After the Committee presented its report at the Plenary for deliberations and approval, the service agreement was shot down by several objections raised by the Minority group on the terms of the agreement, value for money and its procurement process therein.

The Committee’s report was again referred to the Health Committee for amendment after a voice vote failed in passing a resolution on the service agreement.

After the amendment, the agreement was presented to the House for a second consideration, by the Committee Chairman and Member of Parliament for Berekum East, Dr. Kwabena Twum-Nuamah

The Minority again objected the agreement on the grounds of lack of consultation by the government, and the Minority Leader and Member of Parliament for Tamale South, Mr. Haruna Iddrisu after catching the Speaker’s eye, pursuant to Order 86 of the Standing Orders of Parliament, requested for a headcount.

The agreement was again referred to the Health Committee for further amendments.
The agreement was presented at the Plenary for headcount and resolution.

After the headcount, those who were against the agreement were 58 and members who were for the agreement were 102.

A Resolution was passed and an approval was granted by the House pursuant to Article 181 of the 1992 Constitution, Order 148 of the Standing Orders and Sections 55 and 56 of the Public Financial Management Act, 2016 (Act 921).

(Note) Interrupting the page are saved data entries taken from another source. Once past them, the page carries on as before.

1. pristine Cu(111) compared to a-SiO2 with a surface OH density of 4.1 per nm², initial uptake of tetraisopropoxohafnium after the inhibitor bis(dimethylamino)dimethylsilane (100 Pa; a full layer wherever it stays), precursor gas at 10 Pa: transition-state theory on rev-vdW-DF2//r2SCAN+rVV10 (no better than guessing on published processes) (remark: this method missed its lab check on sticking probabilities; first steps on ideal surfaces, not a film's selectivity; one patch of a glass that a learned potential made; the limits are for a further step that takes 1 s or no time; the slab has a lower form; this approach missed its lab check on selectivity; uptake on Cu(111) may be too high; uptake on SiO2 may be too high) lower limit of log10 of the uptake rate on Cu(111) over that on SiO2 (150 °C) 7.6, lower limit of log10 of the uptake rate on Cu(111) over that on SiO2 (250 °C) 6.3, upper limit of log10 of the uptake rate on Cu(111) over that on SiO2 (150 °C) 10.4, upper limit of log10 of the uptake rate on Cu(111) over that on SiO2 (250 °C) 9.4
DFT results

r²SCAN predicts that SrPtGe2 (Immm) has a D_calc of 8.44 g/cm3, a decomposition energy (negative if stable) of 34 meV per atom, an E_coh per atom of 4.56 eV/atom and an electronic density of states at the Fermi level N(E_F) of 0.34 per eV per atom.

PBEsol gives tetragonal TbTi2Ga4 (I4/mmm) a D_calc of 7.37 g/cm3, a decomposition energy (negative if stable) of 16 meV per atom and an electronic density of states at the Fermi level N(E_F) of 0.77 per eV per atom.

HfO₂ (Pca2₁) doped with Ce at 6.25% of the cation sublattice (+2% biaxially strained (111) film, disorder represented by a single Hf₃₀Ce₂O₆₄ SQS, concerted polarization flip, polar and spacer layers exchanging roles) was studied in r2SCAN+rVV10 (remark: this method missed its lab check; another path to the same state is lower; real films switch at far lower fields), where its intrinsic coercive field from the path's steepest slope (forward) equals 13.7 MV/cm and its intrinsic coercive field from the path's steepest slope (backward) equals 13.6 MV/cm.
Within r2SCAN+rVV10, polar orthorhombic (Pca21) ZrO₂ with Y on 6.25% of the cation sites and Nb on 6.25% of the cation sites (-2% biaxially strained (001) film, disorder represented by a single Zr₂₈Y₂Nb₂O₆₄ SQS, concerted polarization flip, polar and spacer layers exchanging roles) (remark: this method missed its lab check; real films switch at far lower fields) is found to have an intrinsic coercive field from the path's steepest slope (forward) of 9.5 MV/cm and an intrinsic coercive field from the path's steepest slope (backward) of 10.4 MV/cm.
Within PBEsol, wurtzite-type AlN with boron substituted on 8.33% of the cation sites (film orientation (0001), biaxial strain 0%, one Al₄₄B₄N₄₈ SQS, switching path: uniform, via layered hexagonal) (remark: the same calculation in r2SCAN+rVV10 missed its lab check; real films switch at far lower fields) is found to have an intrinsic coercive field from the path's steepest slope (forward) of 33.9 MV/cm and an intrinsic coercive field from the path's steepest slope (backward) of 34.2 MV/cm.
wurtzite-type GaN with Sc substituting 41.7% of the cations in c-axis-oriented columns (Ga₂₈Sc₂₀N₄₈ cell at zero stress, uniform ferroelectric switching through the h-BN-like structure) was studied in r2SCAN+rVV10 (remark: this method missed its lab check; real films switch at far lower fields), where its intrinsic coercive field from the path's steepest slope (forward) equals 16.9 MV/cm and its intrinsic coercive field from the path's steepest slope (backward) equals 16.9 MV/cm.
ZrO₂ (Pca2₁) doped with Ce at 9.38% of the cation sublattice (σ = 0, one Zr₂₉Ce₃O₆₄ SQS supercell, coherent polarization reversal with polar/spacer layer exchange) was studied in LDA (remark: the same calculation in r2SCAN+rVV10 missed its lab check; real films switch at far lower fields), where its intrinsic coercive field from the path's steepest slope (forward) equals 7.5 MV/cm and its intrinsic coercive field from the path's steepest slope (backward) equals 7.5 MV/cm.
polar orthorhombic (Pca21) Hf₀.₅Zr₀.₅O₂ with Mg on 3.12% of the cation sites and compensating vacancies on 1.56% of the O sites (0% biaxially strained (001) film, disorder represented by a single Zr₁₆Hf₁₅MgO₆₃ SQS, concerted polarization flip via Pbcm as the oxygens pass between cations from one side of their plane to the other) was studied in LDA (remark: the same calculation in r2SCAN+rVV10 missed its lab check; real films switch at far lower fields), where its intrinsic coercive field from the path's steepest slope (forward) equals 16.5 MV/cm and its intrinsic coercive field from the path's steepest slope (backward) equals 16.6 MV/cm.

Terms of the service agreement

According to the report, the service agreement is a performance-driven structure. The Ministry of Health bears no risk for installation, operation and maintenance.

The Ministry pays only when Zipline succeeds in setting up distribution centres and meet the performance specifications agreed to, in the service agreement.

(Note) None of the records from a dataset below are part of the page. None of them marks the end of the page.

crystal & symmetry & method & result \\
\hline
W3MoTe4Se4 & P3m1 & r²SCAN+rVV10 shifted to the HSE06 gap & long-wavelength index of refraction 3.75; ε$_{inf}$ 14.1; refractive index n (λ = 589 nm) 4.35; birefringence Δn at long wavelengths 0.769; birefringence at 589 nm 0.957; photon energy hν at the 1 per micron onset of direct absorption 1.49 eV \\
MgCeKBr$_{6}$ & #163 & r²SCAN+U shifted to the HSE06 gap & long-wavelength index of refraction 1.64; ε$_{inf}$ 2.68; refractive index n (λ = 589 nm) 1.66; birefringence Δn at long wavelengths 0.026; birefringence at 589 nm 0.028; Abbe number 50 \\
KSbBr2F4 & P42/m & r²SCAN shifted to the HSE06 gap & long-wavelength index of refraction 1.53; ε$_{inf}$ 2.35; refractive index n (λ = 589 nm) 1.55; birefringence Δn at long wavelengths 0.091; birefringence at 589 nm 0.102; Abbe number 37 \\
ScAuBaSe$_{2}$S & #63 & r²SCAN shifted to the HSE06 gap & long-wavelength index of refraction 2.76; ε$_{inf}$ 7.61; refractive index n (λ = 589 nm) 3.09; birefringence Δn at long wavelengths 0.140; birefringence at 589 nm 0.213; photon energy hν at the 1 per micron onset of direct absorption 1.96 eV \\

The service agreement is expected to run for four years from the start of service at the first distribution centre and US$88,000 per distribution centre per month.

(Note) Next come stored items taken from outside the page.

Computed values

| Crystal | Space group | Case | Method | Remark | Defect formation energy [eV] |
|---|---|---|---|---|---|
| Si6GeC5 | P31m | neutral Si vacancy (site 1 of 3), 36-atom cell, from the pure elements | MACE-MPA-0+D3(BJ) (machine-learned potential) | - | 1.32 |
| AlGa5P6 | P1 | neutral P_Ga defect (site 5 of 5), 24-atom cell, μ_i = μ_i(pure element) | RPBE | doubtful: it includes the strain energy of another functional's geometry | 2.65 |
| NbTa5N6 | P-6 | neutral V_Ta defect (site 3 of 4), 36-atom cell, μ_i = μ_i(pure element) | GGA-PBE | doubtful: it includes the strain energy of another functional's geometry | 3.50 |
| Al2CuCo | P4/mmm | neutral Cu_Co defect, 32-atom cell, μ_i = μ_i(pure element) | GGA-PBE | - | 0.88 |
| lanthanum oxysulfide | C2/m | neutral V_O defect, 30-atom supercell at +1.2% equibiaxial strain parallel to (10-10), pure elements as reservoirs | PBE+D3(BJ) | doubtful: it includes the strain energy of another functional's geometry | 6.32 |
| β-mercury sulfide | - | neutral V_Hg defect, supercell size: 32 atoms, chemical potential limit: Hg-rich | SevenNet-0 (machine-learned potential) | - | 1.58 |
| ZnMgCd2S3Te | Pm | neutral V_Cd defect (next to 3 S and 1 Te), 32-atom cell, μ_i = μ_i(pure element) | PET-OMat-S (machine-learned potential) | - | 3.07 |
| W2S3Te | P3m1 | neutral V_W defect (next to 3 S and 3 Te), 24-atom cell, μ_i = μ_i(pure element) | r²SCAN+rVV10 | doubtful: it includes the strain energy of another functional's geometry | 3.30 |
| Ti5SiN8 | I-4 | neutral N_i defect, 28-atom cell, μ_i = μ_i(pure element) | revTPSS | doubtful: it includes the strain energy of another functional's geometry | 1.90 |
| Ga5P2AsSb2 | Cm | neutral Ga_Sb defect (site 2 of 2), 30-atom cell, μ_i = μ_i(pure element) | GGA-PBEsol | - | 1.14 |
| Cu3Se2 | Cm | neutral V_Cu defect (8-fold site), supercell size: 30 atoms, chemical potential limit: Cu-rich | GGA-PBE | - | 0.08 |
| GeSiO4 | P2_1/c | neutral V_O defect (next to 1 Ge and 2 Si), 36-atom cell, μ_i = μ_i(pure element) | GGA-PBE | doubtful: it includes the strain energy of another functional's geometry | 4.79 |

In the agreement, Zipline guarantees average emergency delivery time of less than an hour, at least 150 flights per distribution centre per day and all technical performance characteristics.

After the Committee’s report was amended for the third time, it emerged that Zipline has been approved by the Ghana Civil Aviation Authority to fly its drones for the health delivery.

Zipline is expected to provide an Order Management Platform that will receive orders via text messages, web, among other means.

Distribution centres

The Committee observed that as part of the arrangements for the Remotely Piloted Aircraft Systems (drones), Zipline shall develop, finance, design, engineer, supply, construct, install, operate and maintain at least four distribution centres in the country.

The centres shall be situated on sites acquired by Zipline and located in the vicinity of the locations, which may be revised by mutual agreement of the the parties to the agreement.